Case Study
Designing a multimedia learning experience for adult piano students that merges repertoire, music theory and improvisation through structured, scaffolded exploration
The Museum and the Laboratory
In piano pedagogy, learners are often trained to reproduce canonical works accurately without being invited to use those works as starting points for musical thought. I designed this multimedia learning experience for adult piano students who can read music but need a structured bridge between repertoire, music theory and improvisation. The learning gap is a lack of guided opportunity to experience theory as something active, generative and available at the keyboard. The Museum and the Laboratory reframes repertoire as an open structure, helping learners move from recognition and analysis toward experimentation, reflection and creative musical decision making.
In this project, I am working as instructional designer and subject matter expert, translating research in constraint-based music pedagogy into a digital learning prototype. My role is to shape the conceptual architecture, define learner needs, sequence the learning pathway and make design decisions that keep improvisation approachable for learners with little or no prior improvisational experience.
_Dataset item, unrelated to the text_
["Si", 0.3333, 0.8333, 0.1102], ["Si", 0.1667, 1.0, 0.1102], ["Si", 0.3333, 0.3333, 0.1102], ["Si", 0.5, 0.6667, 0.1102], ["Si", 0.5, 0.1667, 0.1102], ["Si", 0.6667, 0.5, 0.1102], ["Si", 0.8333, 0.8333, 0.1102], ["Si", 0.6667, 1.0, 0.1102], ["Si", 0.8333, 0.3333, 0.1102], ["Si", 0.0, 0.6667, 0.1102], ["Si", 0.0, 0.1667, 0.1102], ["C", 0.1667, 0.6667, 0.124], ["C", 0.3333, 0.0, 0.124], ["C", 0.1667, 0.1667, 0.124], ["C", 0.3333, 0.5, 0.124], ["C", 0.5, 0.8333, 0.124], ["C", 0.5, 0.3333, 0.124], ["C", 0.6667, 0.6667, 0.124], ["C", 0.8333, 0.0, 0.124], ["C", 0.6667, 0.1667, 0.124], ["C", 0.8333, 0.5, 0.124], ["C", 0.0, 0.8333, 0.124], ["C", 0.0, 0.3333, 0.124], ["Si", 0.1667, 0.6667, 0.1653], ["Si", 0.3333, 0.0, 0.1653], ["Si", 0.1667, 0.1667, 0.1653], ["Si", 0.3333, 0.5, 0.1653], ["Si", 0.5, 0.8333, 0.1653], ["Si", 0.5, 0.3333, 0.1653], ["Si", 0.6667, 0.6667, 0.1653], ["Si", 0.8333, 0.0, 0.1653], ["Si", 0.6667, 0.1667, 0.1653], ["Si", 0.8333, 0.5, 0.1653], ["Si", 0.0, 0.8333, 0.1653], ["Si", 0.0, 0.3333, 0.1653], ["C", 1.0, 0.5, 0.1789], ["C", 0.1667, 0.8333, 0.1789], ["C", 0.0, 0.0, 0.1789], ["C", 0.1667, 0.3333, 0.1789], ["C", 0.3333, 0.6667, 0.1789], ["C", 0.3333, 0.1667, 0.1789], ["C", 0.5, 0.5, 0.1789], ["C", 0.6667, 0.8333, 0.1789], ["C", 0.5, 1.0, 0.1789], ["C", 0.6667, 0.3333, 0.1789], ["C", 0.8333, 0.6667, 0.1789], ["C", 0.8333, 0.1667, 0.1789], ["Si", 1.0, 0.5, 0.2204], ["Si", 0.1667, 0.8333, 0.2204], ["Si", 0.0, 0.0, 0.2204], ["Si", 0.1667, 0.3333, 0.2204], ["Si", 0.3333, 0.6667, 0.2204], ["Si", 0.3333, 0.1667, 0.2204], ["Si", 0.5, 0.5, 0.2204], ["Si", 0.6667, 0.8333, 0.2204], ["Si", 0.5, 1.0, 0.2204], ["Si", 0.6667, 0.3333, 0.2204], ["Si", 0.8333, 0.6667, 0.2204], ["Si", 0.8333, 0.1667, 0.2204], ["C", 0.1667, 0.6667, 0.2342], ["C", 0.3333, 0.0, 0.2342], ["C", 0.1667, 0.1667, 0.2342], ["C", 0.3333, 0.5, 0.2342], ["C", 0.5, 0.8333, 0.2342], ["C", 0.5, 0.3333, 0.2342], ["C", 0.6667, 0.6667, 0.2342], ["C", 0.8333, 0.0, 0.2342], ["C", 0.6667, 0.1667, 0.2342], ["C", 0.8333, 0.5, 0.2342], ["C", 0.0, 0.8333, 0.2342], ["C", 0.0, 0.3333, 0.2342], ["H", 0.1667, 0.6667, 0.2576], ["H", 0.3333, 0.0, 0.2576], ["H", 0.1667, 0.1667, 0.2576], ["H", 0.3333, 0.5, 0.2576], ["H", 0.5, 0.8333, 0.2576], ["H", 0.5, 0.3333, 0.2576], ["H", 0.6667, 0.6667, 0.2576], ["H", 0.8333, 0.0, 0.2576], ["H", 0.6667, 0.1667, 0.2576], ["H", 0.8333, 0.5, 0.2576], ["H", 0.0, 0.8333, 0.2576], ["H", 0.0, 0.3333, 0.2576], ["Y", 0.341, 0.5021, 0.6681], ["Y", 0.0403, 0.1702, 0.6628], ["O", 0.6019, 0.6803, 0.6844], ["O", 0.306, 0.9668, 0.7221], ["O", 0.6819, 0.8391, 0.6349], ["Y", 0.0695, 0.9033, 0.7327], ["O", 0.3348, 0.0651, 0.8498], ["O", 0.0807, 0.427, 0.912], ["O", 0.8022, 0.0323, 0.6882], ["Y", 0.3078, 0.0172, 0.9325], ["La", 0.5407, 0.8918, 0.9286], ["Y", 0.5734, 0.8689, 0.7986], ["O", 0.3028, 0.8303, 0.9071], ["O", 0.5935, 0.7892, 0.7522], ["O", 0.2823, 0.5961, 0.8542], ["Y", 0.6084, 0.6198, 0.7307], ["O", 0.3335, 0.7724, 0.7933], ["La", 0.6277, 0.4553, 0.6696], ["O", 0.5675, 0.9414, 0.8496], ["O", 0.0459, 0.6404, 0.8691], ["O", 0.7888, 0.0098, 0.9072], ["O", 0.3375, 0.667, 0.6374], ["O", 0.8399, 0.6657, 0.9645], ["La", 0.539, 0.3824, 0.9311], ["O", 0.5985, 0.4154, 0.8455], ["La", 0.0359, 0.1536, 0.9293], ["O", 0.5224, 0.6693, 0.9116], ["O", 0.3321, 0.482, 0.7649], ["O", 0.6646, 0.457, 0.7555], ["O", 0.9408, 0.2743, 0.7522], ["O", 0.6696, 0.3342, 0.9647], ["La", 0.2797, 0.8179, 0.8559], ["O", 0.9838, 0.9849, 0.9635], ["La", 0.5826, 0.1804, 0.8586], ["O", 0.8739, 0.4693, 0.6968], ["La", 0.0255, 0.1945, 0.8016], ["O", 0.5167, 0.6466, 0.8138], ["O", 0.8049, 0.003, 0.8099], ["O", 0.1282, 0.3689, 0.6907], ["Y", 0.7926, 0.9666, 0.8598], ["O", 0.8457, 0.764, 0.7168], ["La", 0.9055, 0.4743, 0.7472], ["O", 0.8384, 0.1646, 0.9635], ["O", 0.5048, 0.0084, 0.6369], ["Y", 0.3413, 0.7994, 0.7432], ["O", 0.5363, 0.168, 0.9087], ["La", 0.0665, 0.6557, 0.9288], ["O", 0.6629, 0.8332, 0.9642], ["Y", 0.2314, 0.1849, 0.8657], ["O", 0.3327, 0.1864, 0.6355], ["O", 0.1654, 0.8412, 0.9633], ["O", 0.2789, 0.3401, 0.8264], ["O", 0.4952, 0.4947, 0.6352], ["La", 0.7969, 0.0236, 0.74], ["La", 0.7842, 0.7742, 0.9294], ["La", 0.5085, 0.1878, 0.7402], ["O", 0.02, 0.051, 0.7565], ["O", 0.8174, 0.3423, 0.8727], ["O", 0.1697, 0.3339, 0.9642], ["O", 0.487, 0.0061, 0.9638], ["Y", 0.0483, 0.4195, 0.8635], ["La", 0.5409, 0.861, 0.6691], ["O", 0.013, 0.1676, 0.858], ["O", 0.571, 0.024, 0.7596], ["O", 0.8619, 0.1641, 0.6334], ["O", 0.8257, 0.6602, 0.6384], ["La", 0.3185, 0.0378, 0.669], ["O", 0.0976, 0.6983, 0.7419], ["La", 0.1015, 0.6262, 0.6727], ["La", 0.8065, 0.2983, 0.9295], ["O", 0.0385, 0.4101, 0.8139], ["La", 0.2055, 0.2959, 0.7338], ["O", 0.1829, 0.3448, 0.6343], ["O", 0.327, 0.6768, 0.9625], ["O", 0.9871, 0.4769, 0.6361], ["O", 0.3444, 0.2202, 0.7648], ["La", 0.4825, 0.4086, 0.7965], ["La", 0.4917, 0.578, 0.8638], ["O", 0.7858, 0.5414, 0.9114], ["O", 0.766, 0.7498, 0.8691], ["Y", 0.306, 0.5086, 0.9338], ["Y", 0.2716, 0.5525, 0.8053], ["O", 0.3418, 0.1849, 0.9631], ["O", 0.4265, 0.4064, 0.7034], ["O", 0.145, 0.0368, 0.905], ["O", 0.5606, 0.2007, 0.6903], ["O", 0.4875, 0.5068, 0.9641], ["O", 0.0996, 0.0326, 0.6924], ["Y", 0.8168, 0.5653, 0.8657], ["Y", 0.838, 0.8306, 0.6687], ["O", 0.3377, 0.3617, 0.8985], ["O", 0.9938, 0.9867, 0.6349], ["O", 0.6693, 0.3304, 0.6343], ["O", 0.3322, 0.7044, 0.6978], ["O", 0.9841, 0.4877, 0.9642], ["La", 0.7827, 0.2552, 0.6684], ["O", 0.1687, 0.8255, 0.6386]]}, "definitions": "The barrier for holes is the channel's valence edge less the insulator's, and that for electrons is the insulator's conduction edge less the channel's. By our own rule, the glass's valence edge passes over one filled level for every 20 anions, which in oxides usually puts it 0.2 to 0.7 eV under the highest, and with nitrogen can put it further. Its conduction edge passes over up to as many empty levels that are spread over fewer than ten atoms.", "notes_on_the_results": {"caveats": ["Half or more of this design's stacks partly crystallised, so its mean barriers aren't those of a wholly amorphous insulator."]}, "run_times": ["r²SCAN and HSE06 on the channel's crystal (8 atoms): 8 s on 16 vCPUs (Intel Xeon).", "melt, quench and vibrations of the glass with PET-MAD, 6 runs (95 atoms): 1,026 to 1,241 s each on 4 vCPUs (AMD EPYC, Intel Xeon).", "r²SCAN relaxation of the glass in the DFT code, 6 runs (95 atoms): 117 to 526 s each on 16 vCPUs (AMD EPYC).", "levels of the glass in the DFT code, once with HSE06 and twice with dielectric-dependent PBE0, 6 runs (95 atoms): 269 to 451 s each on 16 vCPUs (AMD EPYC).", "melt and quench of the insulator on the channel with PET-MAD, 10 runs (265 atoms): 1,168 to 1,535 s each on 16 vCPUs (AMD EPYC).", "r²SCAN relaxation of the stack in the DFT code, 10 runs (361 atoms): 256 to 738 s each on 16 vCPUs (AMD EPYC, Intel Xeon)."]}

The major design decisions connect directly to learner needs. I used a combined linear and core-and-spoke structure so learners can build foundational knowledge in sequence while also pursuing repertoire-based pathways that support choice, relevance and transfer. I aligned the progression with Bloom’s taxonomy, moving from identifying triads and harmonic functions to applying, evaluating and creating with musical materials. I chose multimedia and interactive formats because theoretical ideas in music need to become visible, audible and actionable: text, voice-over, video, imagery, score excerpts, reflection prompts and guided practice each support a different part of the learning process. Familiar public-domain repertoire lowers cognitive load, while self-assessment, reflective feedback and progress tracking support metacognition. These choices also address a central design challenge: reducing the fear, abstraction and rigidity that can prevent learners from exploring. The learning experience treats structure as a support for freedom: learners begin with harmonic and rhythmic foundations, then use those constraints as materials for guided improvisation.
Through this project, I learned how closely evaluation design is shaped by delivery infrastructure. An LMS with SCORM or xAPI would make it possible to gather richer analytics, connect UXDL criteria to learner behavior and support Kirkpatrick-style evidence over time. Without that infrastructure, evaluation is certainly possible but dependent on observation, learner feedback, teacher reflection and review of how the design supports the scaffolding of key concepts, mental rehearsal, generative engagement with harmonic structures and preparation for improvisation at the piano.